Your typical Aussie Christmas

Christmas tree decorations
Christmas decorations

An Australian Christmas is far from anything we see in the movies. Firstly, there’s no opening presents in front of a roaring fire, no snowball fights, and no ugly Christmas sweaters to wear (not complaining). Instead, we have backyard cricket, mountains and mountains of food (often prawns), and plenty of time to cool off in the pool. I’m sure almost everyone will be able to relate in some way to your typical Aussie Christmas outlined below.

It’s always a hot day. Always.

Instead of waking up to flurries of snowflakes and a street full of snowmen in front yards, we are treated to temperatures above forty degrees. Which means that it’s going to be too hot to don polyester fluffy Santa hats.

It’s the one day of the year you can use Christmas cracker’s

After the Christmas crackers/Bon Bon’s have been fought over there are usually plenty of paper hats of all colours to share to make up for the Santa hats.

There’s a BBQ

There’s also usually one brave person who sacrificed themselves to man the BBQ. They brave the heat and the mozzies to make sure everyone else can enjoy the Christmas feast.

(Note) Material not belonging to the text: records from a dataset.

Formula & Symmetry & System & Functional & Remark & Result \\
\hline
Cu4ScBi2Te & No. 4 & - & ML-r2SCAN+rVV10 & - & formation energy -0.21 eV per atom \\
Cu (copper) & - & dilute P solute & ML-r2SCAN meta-GGA & - & impurity solution energy relative to its pure element 0.19 eV \\
Ca2AsCl & No. 166 & - & ML-r2SCAN+rVV10 & - & isotopically pure average lattice thermal conductivity at 300 K (r2SCAN, BTE) 2.63 W m-1 K-1 \\
Co8GaO4(AsO4)3F4 & P1 & - & ML-r2SCAN+U & - & modulus of rigidity (G) 46.5 GPa \\
CaYbBr4 & No. 65 & - & ML-r2SCAN+rVV10 & - & CBM effective mass 0.51 m_0 \\
CdSb2 & I4122 & interstitial Co & an ML model of the study of a defect (r2SCAN+rVV10, against HSE06's band edges) & further charges may be stable & E_form (mid-gap Fermi level, growth conditions favoring the defect) 1.19 eV \\
amorphous Hf0.33Te0.3Al0.2Zr0.17Ox & - & - & ML-r2SCAN+rVV10 & a learned potential made the glass & elastic modulus 96 GPa \\
amorphous Sn0.6Zn0.25Ga0.15Ox & - & - & ML-r2SCAN+rVV10 & a learned potential made the glass & elastic modulus 122 GPa \\
P63mc GaN(10-10) on P-3m1 SrMg2Sb2(0001) & - & - & ML-r2SCAN+rVV10 with HSE06 band edges & - & ΔEv (GaN relative to SrMg2Sb2) -1.71 eV \\
junction between GaAsSb (81.25% Sb) and InAsP (93.75% P), coherently strained to (001)-oriented In0.81Al0.19As & - & - & ML-HSE06 + SOC & this method failed a lab check & ΔEc (InAs0.0625P0.9375 relative to GaAs0.1875Sb0.8125) -0.30 eV \\
GaAsO4 (gallium orthoarsenate) & No. 152 & C at the O position (CO) & ML-r2SCAN with HSE06 band edges & further charges may be stable & trap level Et − Ev (0/-) 4.34 eV \\
KAlHfO4 & Imma & (110) surface & ML-r2SCAN meta-GGA & - & surface energy σ 0.76 J/m² \\
junction between YAl0.5In0.5O3 and BaTi0.75Ge0.25O3, coherently strained to (001)-oriented NdScO3 & - & - & an ML model of a dielectric-dependent hybrid + SOC & this method failed a lab check & ΔEv (YAl0.5In0.5O3 relative to BaTi0.75Ge0.25O3) -0.36 eV \\
Cd3Se2S & No. 9 & F at the S position (FS) & ML-r2SCAN+rVV10 with HSE06 band edges & further charges may be stable & trap level Et − Ev (+/0) 1.69 eV \\
MoSc on amorphous Al2O3 with 7 O/nm² between them & - & - & ML-r2SCAN meta-GGA & a learned potential made the glass; this method failed a lab check & EWF 3.28 eV \\
Nd4TeSe5 & R3 & interstitial Se, in the growth that favours it most & ML-r2SCAN with HSE06 band edges & further charges may be stable & defect formation energy with EF halfway between the VBM and CBM 1.31 eV \\
Er3Si5/Ga2AsSb(110) contact & - & - & ML-r2SCAN with HSE06 band edges & this method failed a lab check; 4f levels left out & Schottky barrier to the conduction band 0.04 eV \\
Mg6Sn2Ge & No. 71 & - & ML-r2SCAN meta-GGA & - & modulus of rigidity (G) 38.5 GPa \\
CuLu3As2Te2 & No. 115 & Cu vacancy (VCu), in the growth that favours it most & ML-r2SCAN with HSE06 band edges & further charges may be stable & defect formation energy with EF halfway between the VBM and CBM -0.06 eV \\
Mg3FeRh2GePd2 & No. 10 & - & ML-r2SCAN meta-GGA & - & formation energy -0.53 eV per atom \\
HfRu2 & P63/mmc & (10-10) surface & ML-r2SCAN meta-GGA & - & DFT-r2SCAN adsorption energy of atomic fluorine -2.61 eV \\
AcBe2Si2 & No. 14 & - & ML-r2SCAN meta-GGA & - & modulus of rigidity (G) 62 GPa \\
Li3Bi3TiSe8 & No. 148 & - & ML-r2SCAN+rVV10 & - & mh 0.43 m_0 \\
Ag3Ba & No. 12 & - & ML-r2SCAN meta-GGA & - & Drude plasma energy ħΩ_p 3.97 eV \\
Ta2C/BeTe(110) contact & - & - & ML-r2SCAN meta-GGA & - & interfacial energy per unit area (γ_int) 1.60 J/m² \\
Si3SnSb2Ir & No. 42 & - & ML-r2SCAN meta-GGA & - & formation energy -0.06 eV per atom \\
Mn2Ge9Zn & No. 123 & - & ML-r2SCAN meta-GGA & - & predicted band gap 0.00 eV \\
Sc (scandium) & No. 194 & dilute Ti solute & ML-r2SCAN meta-GGA & - & impurity solution energy relative to its pure element 0.48 eV \\
amorphous Te0.45Sb0.29Ge0.26 & - & - & ML-r2SCAN+D3 & a learned potential made the glass & formation energy per atom (ΔEf) 0.05 eV per atom \\
NiPtGe2 & No. 11 & - & ML-r2SCAN meta-GGA & - & Drude plasma energy ħΩ_p 4.69 eV \\
Fm-3m NiSi2(110) on R-3m Sb2Te3(0001) & - & - & ML-r2SCAN+rVV10 with HSE06 band edges & this method failed a lab check & Schottky barrier to the conduction band -0.17 eV \\
Y11GaAl12N24 & No. 6 & (11-1) facet & ML-r2SCAN meta-GGA & - & surface energy σ 1.56 J/m² \\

Your typical Christmas lunch ideally consists of a variety of meats that have been nicely charred on the BBQ. Leg ham is a must on Christmas day, and it doesn’t last long either.

Sticky date, trifle, Christmas pudding…

Desserts are also endless. And it’s fine to eat as much as you want. Because Christmas calories don’t count.

If you don’t end up in a food coma, you didn’t eat enough

After lunch all of the kids, elderly, and family pets will inevitably slip into a food coma, leaving the young adults to indulge in a few extra drinks which tends to make the rest of Christmas day even more enjoyable for the whole family.

You packed your swimmers

When all have awoken from their post-lunch nap there is a mass migration to the pool. If this particular house doesn’t have a pool then the migration continues to either the neighbour’s, family friends, or a thirty minute drive to Grandma and Grandpa’s is on the cards.

Backyard cricket

This could happen after breakfast, before lunch or after dinner. Heck, it might even last all day. Badminton, water polo and lawn bowls might be an option too.

It’s leftovers for dinner

When it’s time for dinner, its short lived. Any remaining family members drag themselves away from the Christmas movies or give up on cricket and make themselves a plate of leftovers.

Christmas light tours

Once the family rally and pack everyone into the car it’s always nice to go for one last drive around town and take one last look at the Christmas lights. Until next year that is.